We try to avoid bringing in lights or a crew.
One person sets up the equipment before the interview starts, then conducts the interview. This keeps the process simple and affordable.
We often start with the most basic question: “What is the very first thing you can remember?” The conversation usually takes off from there.
Sound: The Critical Element
It can hardly be emphasized enough: the quality of sound is essential to a good, engaging video. In fact, it is even possible to create an entire video just with a good audio interview and supplied still images.
We go through the process of placing a Lavalier microphone on the subject and hiding the wire under clothing.
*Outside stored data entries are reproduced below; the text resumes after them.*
Computed values

When indium substituting for aluminum near the interface of amorphous Al₂O₃ on amorphous InGaZnO₄ (at a depth of 0.8 Å in amorphous Al₂O₃ from interface 1, 4-fold coordinated by O) is calculated with HSE06 (remark: one site in one model; shallow levels aren't counted), the Fermi-level-independent charge state in the band gap of amorphous InGaZnO₄ is 0.00 e. We ran HSE06 on an O vacancy with added H near the interface of amorphous SiO2 on amorphous InGaZnO4 (0.7 Å into the amorphous InGaZnO4 from interface 2) (remark: one site in one model; shallow levels aren't counted; the passivant doesn't stay bonded at the defect; includes a wider rearrangement of the stack; its depth differs with its charge) and found that its Fermi-level-independent charge state in the band gap of amorphous InGaZnO₄ is 3 e.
First-principles data

DD-RSH-CAM predicts that the Hf(Ge) defect in zinc-blende GeSi (F-43m, #216) has an only stable charge state of 0.00 e. r2SCAN+rVV10 with HSE06 band edges predicts that the Y(As) defect in As2Se3 (C2/m, #12) (on the 4i site with 6 Se neighbours at a mean 2.68 Å) (remark: the carriers may be the host's own; a further charge may be stable; this method missed its lab check) has an only stable charge state of 0.00 e. r2SCAN with HSE06 band edges predicts that the Sn(Ti) defect in tetragonal BaTiO3 (P4mm, #99) (remark: the perfect host is probably unstable at 0 K) has an only stable charge state of 0.00 e. r2SCAN with HSE06 band edges gives Y on In's site in ZnInGaO4 (R3m) (remark: a further charge may be stable) an only stable charge state of 0.00 e. r2SCAN+rVV10 with HSE06 band edges gives the Sn(Ge) defect in rhombohedral GeTe (remark: this method missed its lab check) an only stable charge state of 0.00 e. r2SCAN+rVV10 with HSE06 band edges gives the Fe(Sn) defect in alpha-SnO (P4/nmm, #129) (remark: a further charge may be stable; this method missed its lab check) an only stable charge state of 0.00 e. r2SCAN+rVV10 with HSE06 band edges predicts that the O(i) defect in Te-I (remark: a further charge may be stable; a lower state may be missing; this method missed its lab check) has an only stable charge state of 0.00 e. r2SCAN with HSE06 band edges gives interstitial Na in Si2CN4 (Aea2) (remark: a lower state may be missing; the carriers may be the host's own; a further charge may be stable) an only stable charge state of 1 e.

DFT results

HgMg38S39 (100) surface (space group P4)
functional: DFT-r2SCAN
surface energy: 0.6 J/m2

Calculated properties

rVV10 predicts that C18H14N2O2Se2 in P21/c has a lowest ω_opt(Γ) (< 0 if imaginary) of 25.94 cm⁻¹. PET-MAD-S 1.6+D3(BJ) (machine-learned potential) gives C6H4F4Br2As2 in P-1 a lowest ω_opt(Γ) (< 0 if imaginary) of 28.38 cm⁻¹. EAM (force field) gives monoclinic Co2Cu5Ni5 in C2/m a lowest ω_opt(Γ) (< 0 if imaginary) of 142.7 cm⁻¹. PBEsol predicts that monoclinic PdAgF4 in C2/m has a lowest ω_opt(Γ) (< 0 if imaginary) of 42.08 cm⁻¹.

Simulation summary

HSE06 predicts that Na3Au2I (P4/mmm) has a theoretical band-gap energy of 0.00 eV.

This close microphone is the best way to get good, clear sound and minimize unwanted noise from traffic, HVAC, and so forth.
We usually also use a 2nd shotgun mic on the camera as a backup
We tend to work with two cameras. One provides a wide angle view, the other gives us a closeup. This way, during editing, we can vary the view. And occasionally a person will look better from a different angle and two cameras gives us this option.
Refering to Visuals
Visuals that our subject or family have are a rich source of memories and family history. This can be a chance to identify people in old photos and document names and faces.
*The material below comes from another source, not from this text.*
First-principles data

Task: estimate the rev-vdW-DF2 result for Rh(111) with subsurface interstitial O (most favorable subsurface site in the 2.15–4.3 Å depth range for the most weakly adsorbed atom at a coverage of 5.3 O atoms per nm² (3 per supercell), the rest left on the surface) (remark: this method missed its lab check on pure metals).
Answer: energy with respect to surface-adsorbed O 3.04 eV

Q: What does r2SCAN-D4/SMD//B3LYP-D4 with 12 explicit outer waters give for the conversion of [SiO2(OH)2]²⁻ and HF to [SiO2F(OH)]²⁻ and H2O in the aqueous phase (remark: not checked against measurements, and ωB97M-V/SMD's mean absolute error on binding constants is 1.8 log units)?
A: The log K at 25 °C is 3.6.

Normally we photograph the visuals on site and then add them into the video during editing.
Editing Part 1: Finding the Good Moments
The first step in editing is to sift through all of the video, and isolate the best moments; the moments where the subject comes across with the most energy and with the best memories.
It is helpful that the original videographer usually does the edit: they already know where to look for the good moments.
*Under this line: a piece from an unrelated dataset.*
{"compound": "intermetallic Au2Cu2SnBi", "space_group": "I4mm", "method": "r2SCAN+rVV10", "DOS within ~0.2 eV of EF [states/eV per atom]": 0.297}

Editing Part 2: Putting Things in Order
While our starting point is usually to put the video into chronological order, it is rarely that simple. Sometimes the conversation comes around to the same topic more than once.
So we create a series of segments and watch them a few times to decide what is the most effective order in which to present them.
Usually an hour interview results in 15 minutes of final video, so much material does end up “on the cutting room floor”.
Editing Part 3: Adding Titles
We use titles to show the question the subject is answering. This has a number of benefits:
1. It separates each segment neatly for the viewer.
2. It eliminates the clunky off-mic voice asking the question.
It can also help the viewer to understand the answer by getting a clear view of the question.
Editing Part 4: Prepping & Placing Stills
We always open all stills in Photoshop and clean them up before we place them. Then we find the best area of the frame, decide the entry and exit point and program them into place.
In some cases, the still images are best taking over the whole frame; for others they are best placed alongside the speaker.
Editing Part 5: Adding Music
We find licensed music that fits the mood of the video.
No, we cannot use popular music. If you create your own videos for family-only use, you can use popular music of any era. However, if we charge you for the service and “borrow” the Beatles or Frank Sinatra, we can be in legal and financial trouble!
Editing Part 6: Final Reviews
When the video is ready for review, we place it online and send a private link. The subject and/or family can watch and send feedback. Naturally, we can not provide unlimited revisions, but we will make any changes that are requested in one major revision.
Special situations do arise, such as “Can we get a special version of that for Uncle Bob, without the part about the President?” In these cases, we would give an estimate for the special version, usually in the range of $100 to $300.
Delivering the Video
These days it is most cost effective to deliver the video via an online service, such as YouTube or Vimeo.
The actual video file is also be made available for download.
If requested, we can also create a DVD, for a extra fee of $50. But you can simply take the video on a thumb drive to Costco or other source and have them create a DVD.